The (un)constitutionality of equalization payments
August 26, 2005 by Paul McKeever
On Friday, August 26, 2005, the Globe and Mail ran an editorial about Ontario possibly falling into “have not” status among the provinces in coming years, and the role that federal equalization payments might be playing. It concluded:
“Do the current program and other federal transfer mechanisms need reform, accountability and an accurate means of measuring their impact on all provinces? Absolutely. Should the rich provinces get back all the dollars their taxpayers send to Ottawa, thereby eliminating the so-called fiscal imbalance? Absolutely not, because that would reduce federalism to nothing more than a financial balance sheet and effectively turn the central government into a non-profit collection agency for the wealthier provinces.”
To my knowledge, Ontario has not proposed that it receive “all” of the money its taxpaying residents pay to the federal government. Ontarians and their government recognize that, as Canadians, they must contribute to exclusively federal matters like the military, for example.

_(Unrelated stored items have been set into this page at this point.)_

When a surface Al atom (bonded to 3 O, and to S of the adsorbate; level with the adsorbate-free surface's top heavy atom) beside reacted H2S (split into SH (on Al) and H (on O)) on bare non-crystalline Al<sub>2</sub>O<sub>3</sub> (areal coverage of 0.90 per square nanometer) is calculated with HSE06 ΔSCF on r²SCAN+rVV10 geometries (remark: its lab check passed, but had no case like this; one small patch, and a learned potential made the glass; its calibration, in a metal, may not carry over; other products may be lower), the Al 2p3/2 BE (vs. E<sub>vac</sub> of the adsorbate-free surface, one-point calibration to experiment) is 79.54 eV.
We ran RPBE on r²SCAN geometries on Al_W in a-WN (site average) (remark: not checked against measurements; a learned potential made the glass; only 1 site gave a value; sites were chosen for an easy hop of the host's atom) and found that its binding energy to a neighboring W vacancy (positive = attractive) is -0.59 eV and its vacancy-hop activation energy relative to W self-diffusion (migration barrier difference minus binding energy) is -0.98 eV.
We ran PBE0-D3(BJ)//ωB97X-D3(BJ) on the gas-phase ion-pair formation e⁻ + MgCl(OiPr) → Mg(OiPr)⁺ (rearranged) + Cl⁻ + e⁻ (remark: not checked against measurements) and found that its 0 K thermochemical limit for the reaction is 8.30 eV.
When gaseous RhH2Cl (name: chlorodihydridorhodium) is calculated with binary-encounter-Bethe (BEB) theory on Hartree-Fock orbitals with an ωB97M-V threshold (remark: not checked against measurements; Hartree-Fock's electronic state may differ from DFT's; a species has a lower, rearranged form), the σ<sub>ion</sub> (total, electron impact, 70 eV) is 9.73 Å², the σ<sub>ion</sub> (total, electron impact, 100 eV) is 9.48 Å², the σ<sub>ion</sub> (total, electron impact, 200 eV) is 7.61 Å², the σ<sub>ion</sub> (total, electron impact, 500 eV) is 4.53 Å² and the σ<sub>ion</sub> (total, electron impact, 1000 eV) is 2.76 Å².
When an O vacancy near the interface of amorphous SiO<sub>2</sub> on single-layer MoS<sub>2</sub> (layer: amorphous SiO<sub>2</sub>, distance from interface 1: 2.7 Å, bonded atoms: 2 Si) is calculated with HSE06+D3(BJ) (remark: one site in one model; shallow levels aren't counted), the stable defect charge at E<sub>F</sub> = E<sub>V</sub> of 1L-MoS<sub>2</sub> is 2 e and the equilibrium charge state (E<sub>F</sub> at the 1L-MoS<sub>2</sub> CBM) is 0.00 e.
We ran PBEsol at r²SCAN's lattice on the complex formed by an Al atom occupying a Zn lattice site and an O interstitial in monoclinic Ga1 In1 O4 Zn1 (space group P2/m, #10) (row-type Ga/Zn arrangement, net charge: -1, defect symmetry: C1) (remark: further local modes may be missing) and found that its mean Al–O distance over 2 neighbors of the defect Al atom in a 84-site cell with one k-point is 1.777 Å.
When a slab of Pca2_1 ZrO<sub>2</sub>(111) in contact on both sides with the Si face of short-circuited CoSi<sub>2</sub>(111) electrodes (idealized single-domain stack with sharp interfaces, film of 6 cation planes, its in-plane lattice imposed on CoSi<sub>2</sub> (CaF2 prototype), polarization taken as the change from cubic fluorite) is calculated with RPBE on r²SCAN+rVV10 geometries (remark: the same calculation in r2SCAN+rVV10 missed its lab check; includes any change in the interface's bonding), the n-type SBH difference between polarization states (away from minus toward the electrode) is -0.09 eV.
When InGaZnO<sub>4</sub>:Ti (R3m, 11.1% substitution on the Ga site, [Ti] = 1.4×10²¹ cm⁻³) (Ga and Zn ordered into separate layers, periodic impurities in the neutral charge state, lattice vectors from r2SCAN before doping, SOC off) is calculated with TASK on r²SCAN geometries (remark: the same calculation in HSE06 missed its lab check; dopant states pin the Fermi level, so the carrier count is an estimate), the electron optical mass parallel to c for the rigid-band host at equal carrier concentration is 0.467 m_0 and the in-plane (⊥ c) electron optical mass for the rigid-band host at equal carrier concentration is 0.424 m_0.
We ran ωB97M-V/C-PCM//B3LYP-D4 on the aqueous cleavage of the Si-N bond of Si(NH2)3-NHBH2 (a cluster model of SiBN) by H3PO4 (3 further explicit waters, etchant at 1 mol/L, associative path) (remark: this method missed its lab check; probably overstates the barrier, as another protonated group would leave first; ωB97M-V's Si-N barriers are far below those from measured etch rates) and found that its Δ‡G at 25 °C (greatest increase from the reactants or any preceding local minimum) is 113.1 kJ/mol and its per-bond log10 TST rate (rate in s⁻¹) for 1 M etchant at T = 25 °C is -7.0.
When cubic B1 Sc3 Tl1 (space group Pm-3m, #221) (r2SCAN lattice parameters and atomic positions) is calculated with PBEsol + Boltzmann transport with a constant mean free path (remark: not checked against measurements), the [ρ(B) − ρ(0)]/ρ(0) (orbital, B ⊥ J, mean of three axes, Bλ = 100 T nm) is 0.61 %, the [ρ(B) − ρ(0)]/ρ(0) (orbital, B ⊥ J, mean of three axes, Bλ = 1000 T nm) is 19 %, the orbital LMR at B × MFP = 100 T nm (mean of three axes) is 0.18 % and the orbital LMR at B × MFP = 1000 T nm (mean of three axes) is 5.1 %.
We ran DFT-r2SCAN on a Zn atom (bonded to 4 O; to 5 O without the defect; 3.38 Å from the defect) at interstitial H (charge -1; as H on metal; nearest metals Zn at 1.7 Å, In at 1.9 Å, Ga at 2.9 Å, Zn at 3.4 Å and Zn at 3.5 Å) in amorphous indium gallium zinc oxide with an atomic ratio of In:Ga:Zn = 1:1:2 (remark: not checked against measurements; a learned potential made the glass; usually not the lowest form at this charge; without the cell's charged background, about 0.2 eV higher per unit of positive charge; with the core hole its sign may differ) and found that its initial-state chemical shift of the Zn 1s binding energy from its mean in the defect-free film is 0.18 eV and its initial-state contribution to the Zn 1s binding energy shift, referenced to the same atom with no defect present is -0.03 eV.
We ran r²SCAN+rVV10 on EtCOOH adsorbed on bare C54-TiSi2(001) (molecularly adsorbed at 0.64 per nm²) (remark: the thin slab distorts; the surface is metastable, as it has a lower form; a bond of the surface opens) and found that its minimum O-Ti distance between adsorbate O and surface Ti is 2.14 Å, its minimum C-Si distance between adsorbate C and surface Si is 1.99 Å, its minimum O-Si distance between adsorbate O and surface Si is 1.82 Å, its largest adsorption-induced change in C-O bond length is 0.216 Å and its largest change in d(C–C) from the free to the adsorbed molecule is 0.017 Å.
When the gas-phase dissociative electron attachment e⁻ + Ni(OMe) → Ni⁻ + OCH3 is calculated with ωB97M-V//ωB97X-D3(BJ) (remark: not checked against measurements), the 0 K thermochemical limit for the reaction is 1.72 eV.
When the N-P pair (interstitial N and P on Cu's site) in Cu (space group Fm-3m) (108-site supercell, 3.34 Å apart, sharing 3 host neighbours, N beside 6 Cu) is calculated with PBEsol on rescaled r²SCAN geometries (remark: not checked against measurements; may not be converged with the k-mesh), the binding energy of the complex (positive if association is favoured) is -0.052 eV.
We ran PBE0-D3(BJ) on the gas-phase reaction TiCl3(OtBu) → TiCl2(OtBu) + Cl and found that its bond dissociation enthalpy at 298 K is 387.9 kJ/mol and its ΔrS(298 K, 1 bar) is 149 J/(mol K).
When gaseous WSCl2⁻ (doublet, anion of: dichlorosulfidotungsten) is calculated with PBE0-D3(BJ)//ωB97X-D3(BJ) (remark: a ground state's spin is unsure), the ΔE<sub>el</sub>(doublet → quartet) is -0.14 eV.
When an N atom (bonded to 2 H and C, and to Mg of the surface) of intact adsorbed aniline on clean MgO(100) (areal coverage of 0.71 per square nanometer) is calculated with HSE06 ΔSCF on r²SCAN+rVV10 geometries, the N 1s BE (vs. E<sub>vac</sub> of the adsorbate-free surface, one-point calibration to experiment) is 405.12 eV.
We ran rev-vdW-DF2 on r²SCAN+rVV10 geometries on the reaction Si-O + H2O → Si-OH + H-O of one molecule with one Si-O bond in low-density a-SiO<sub>2</sub> (minimum from a search over such bonds) (remark: the same calculation in r2SCAN+rVV10 missed its lab check on reaction energies; the glass is a bond-switching model) and found that its ΔE<sub>rxn</sub> (vs. free molecule + empty glass, negative = favourable) is -0.45 eV.
When the reaction Si-N + H2S → Si-SH + H-N of one molecule with one Si-N bond in glassy Si<sub>3</sub>N<sub>4</sub> (one bond chosen as representative, 1.81 Å long, coordination 4 N at the attacked Si and 3 Si at the leaving N, angles to the bond at that N 114° and 125°) is calculated with r²SCAN+rVV10 (remark: a learned potential made the glass; other bonds change too; the highest of 2 saddles; a higher saddle may lie on the way), the transition-state ΔZPE with respect to the free molecule and the bare glass is 0.19 eV.
We ran r²SCAN with semicore states on an O atom (bonded to 2 In, 1 Ga and 1 Zn at 1.93 to 2.47 Å) in amorphous indium gallium zinc oxide with an atomic ratio of In:Ga:Zn = 3:1:2 (defect-free, melt-quenched sample 4) (remark: such values missed their lab check; a learned potential made the glass) and found that its ¹⁷O quadrupole coupling constant (C_Q) is 1.86 MHz.
When a free-standing (001) slab of antipolar orthorhombic (Pbca) ZrO<sub>2</sub> with 6 cation layers (H<sub>2</sub>O adsorbed on both surfaces at 5 per 53 Å² each, indexed to lattice parameters 10.1, 5.3 and 5.1 Å) is calculated with LDA on r²SCAN+rVV10 geometries (remark: the same calculation in r2SCAN+rVV10 missed its lab check), the specific surface energy (mean of both faces, relative to the crystal and free H2O at 0 K) is -0.88 J m-2 and the integral adsorption energy per H<sub>2</sub>O, starting from the uncovered film (negative for exothermic uptake) is -1.859 eV.
We ran HSE06 on r²SCAN geometries on S_C at a 30° C-core Shockley partial on the (0001) basal plane of hexagonal C1 Si1 (space group P6<sub>3</sub>mc, #186) (4H polytype, Burgers vector 1/3⟨1-100⟩, line along ⟨11-20⟩, glide plane (0001), core structure: glide set, with its core atoms paired along the line, one defect per 12.3 Å of line) (remark: not checked against measurements) and found that its equilibrium charge state q at the dislocation core for E<sub>F</sub> = E<sub>VBM</sub> + E<sub>g</sub>/2 is 0.00 e, its most stable charge state in the bulk with the Fermi level at mid-gap is 2 e, its ε(+2/+1) − E<sub>VBM</sub>,bulk at the core is 0.71 eV, its ε(+1/0) − E<sub>VBM</sub>,bulk at the core is 1.30 eV, its bulk defect level (+2/+1) above E<sub>v</sub> is 2.59 eV and its bulk defect level (+1/0) above E<sub>v</sub> is 2.80 eV.
When the reaction C3H7Cl2Si* + H2O → C3H8Cl2OSi + H* at a full inhibitor layer of trichloro(propyl)silane (bound by Si(nPr)Cl3 + H* → SiC3H7Cl2* + HCl; 2.5 per nm²) on amorphous HfO<sub>2</sub> with 6.7 OH/nm² (at a gas pressure of 10 Pa, in a 1.19 nm² simulation cell) is calculated with transition-state theory on ωB97M-V//r²SCAN+rVV10 (remark: r2SCAN+rVV10 missed its lab check on layers' densities and losses; a higher saddle may lie on the way; a lower path may exist; one patch of a glass that a learned potential made; other bonds change too; with estimated vibrations), the log k (base 10, k in s⁻¹) for the surface reaction from the adsorbed state at 250 °C is -4.1.
When polar orthorhombic (Pca21) ZrO<sub>2</sub> with Si on 6.25% of the cation sites ((111) film, -2% biaxial strain, Zr<sub>30</sub>Si<sub>2</sub>O<sub>64</sub> SQS cell, homogeneous polarization switching via Pbcm with O crossing the cation planes) is calculated with HSE06 on r²SCAN+rVV10 geometries (remark: not checked against measurements; the polar phase is strongly distorted), the polarization reversal barrier is 160.9 meV per formula unit.
When Er-doped rocksalt GaN with 41.7% of the cation sites substituted (stress-free, Ga<sub>28</sub>Er<sub>20</sub>N<sub>48</sub> SQS supercell, one configuration) is calculated with r²SCAN+rVV10 (remark: this method missed its lab check), the total energy relative to the wurtzite structure is 300.7 meV per formula unit.
We ran a collision-limit estimate on r²SCAN-D4//PBE0-D3(BJ) on the gas-phase reaction Nb(NtBu)(OH)3 → Nb(NtBu)(OH)2 + OH (remark: not checked against measurements) and found that its maximum possible log10 k∞ at 200 °C, k∞ in s⁻¹ is -34.7, its maximum possible log10 k∞ at 300 °C, k∞ in s⁻¹ is -25.3 and its maximum possible log10 k∞ at 400 °C, k∞ in s⁻¹ is -18.7.
We ran ωB97X-D3(BJ) on gaseous ZrCl3(NHMe) (name: trichloro(methylamido)zirconium) and found that its charge on the Zr atom from Hirshfeld population analysis (HPA) is 0.65 e, its min. signed Hirshfeld charge on one Cl atom is -0.20 e, its maximum Hirshfeld partial charge among the Cl atoms is -0.19 e and its Hirshfeld charge on the methylamido ligand is -0.06 e.
When a surface W atom (bonded to 10 W, and to Cl of the adsorbate; level with the adsorbate-free surface's top heavy atom; one of 10 alike) beside the adsorbed product of the step MoCl3* → MoCl2* + Cl* (earlier: MoCl5 dissociates at its bond to Cl, then the fragment gives Cl to the face) on adsorbate-free W(110) (areal coverage of 0.88 per square nanometer) is calculated with r²SCAN ΔSCF on r²SCAN+rVV10 geometries (remark: its lab check passed, but had no case like this; one Cl had left the Mo atom beforehand, which the equation doesn't show; the product may have lower forms), the E<sub>B</sub>(W 4f7/2) (E<sub>F</sub> = 0, calibrated to one experimental line) is 31.17 eV, the W 4f7/2 binding energy shift relative to the substrate peak is -0.22 eV, the W 4f7/2 core-level shift excluding final-state screening, relative to the same line of the substrate is -0.03 eV and the final-state relaxation term in BE(W 4f7/2) − BE(substrate W 4f7/2) is -0.19 eV.
When gaseous [Ga(SMe)3]2 is calculated with PBE0-D3(BJ), the dipole moment is 3.02 D, the ε<sub>HOMO</sub> is -6.69 eV, the computed H-L gap is 5.91 eV, the zero point energy is 624.4 kJ/mol, the entropy at 298 K and standard pressure is 718 J/(mol K) and the harmonic wavenumber of the strongest infrared band is 422 cm^-1.
We ran r²SCAN+rVV10 on monoclinic P21/c Hf<sub>0.5</sub>Zr<sub>0.5</sub>O<sub>2</sub> with 6.25% cation-site Er doping and 1.56% of O sites vacant for charge compensation (stress-free, Hf<sub>15</sub>Zr<sub>15</sub>Er<sub>2</sub>O<sub>63</sub> SQS supercell, one configuration) and found that its average dynamical charge of Er, Born (transverse) is 3.87 e, its average dynamical charge of Hf, Born (transverse) is 5.14 e, its average dynamical charge of Zr, Born (transverse) is 5.23 e and its average dynamical charge of O, Born (transverse) is -2.59 e.
We ran ωB97X-D3(BJ) on gaseous VI3 (name: vanadium triiodide) and found that its center-to-ligand V-I separation is 2.492 Å, its narrowest I–V–I angle is 118 deg and its widest angle at vanadium between two V–I bonds is 121 deg.
When Ag on Pd's site beside a vacancy of Se in free-standing monolayer PdSe2 (pentagonal) is calculated with DFT-HSE06 (remark: not checked against measurements), the pairing energy (energy cost of separating the pair) for neutral pair from neutral constituents is 0.67 eV.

However, Ontario is indeed losing under the current equalization scheme, and it is losing unjustly.
In a free and democratic country, a government may spend only what the country’s constitution gives it authority to spend. Canada’s constitution gives the federal government only the authority to pay out the amounts set out in the Constitution Act, 1907, which is still in force and binding. The Constitution does not give the federal government authority to redistribute wealth via the current federal equalization payments. If the federal government wants to engage in such spending, it should be seeking a constitutional amendment.
Because the federal equalization payments are unconstitutional, Premier McGuinty is wrong to ask for federal money . However, Ontario would be in the right to demand an end to equalization payments, and a corresponding reduction in federal taxation. This it could rightly do in the name of freedom and the rule of law.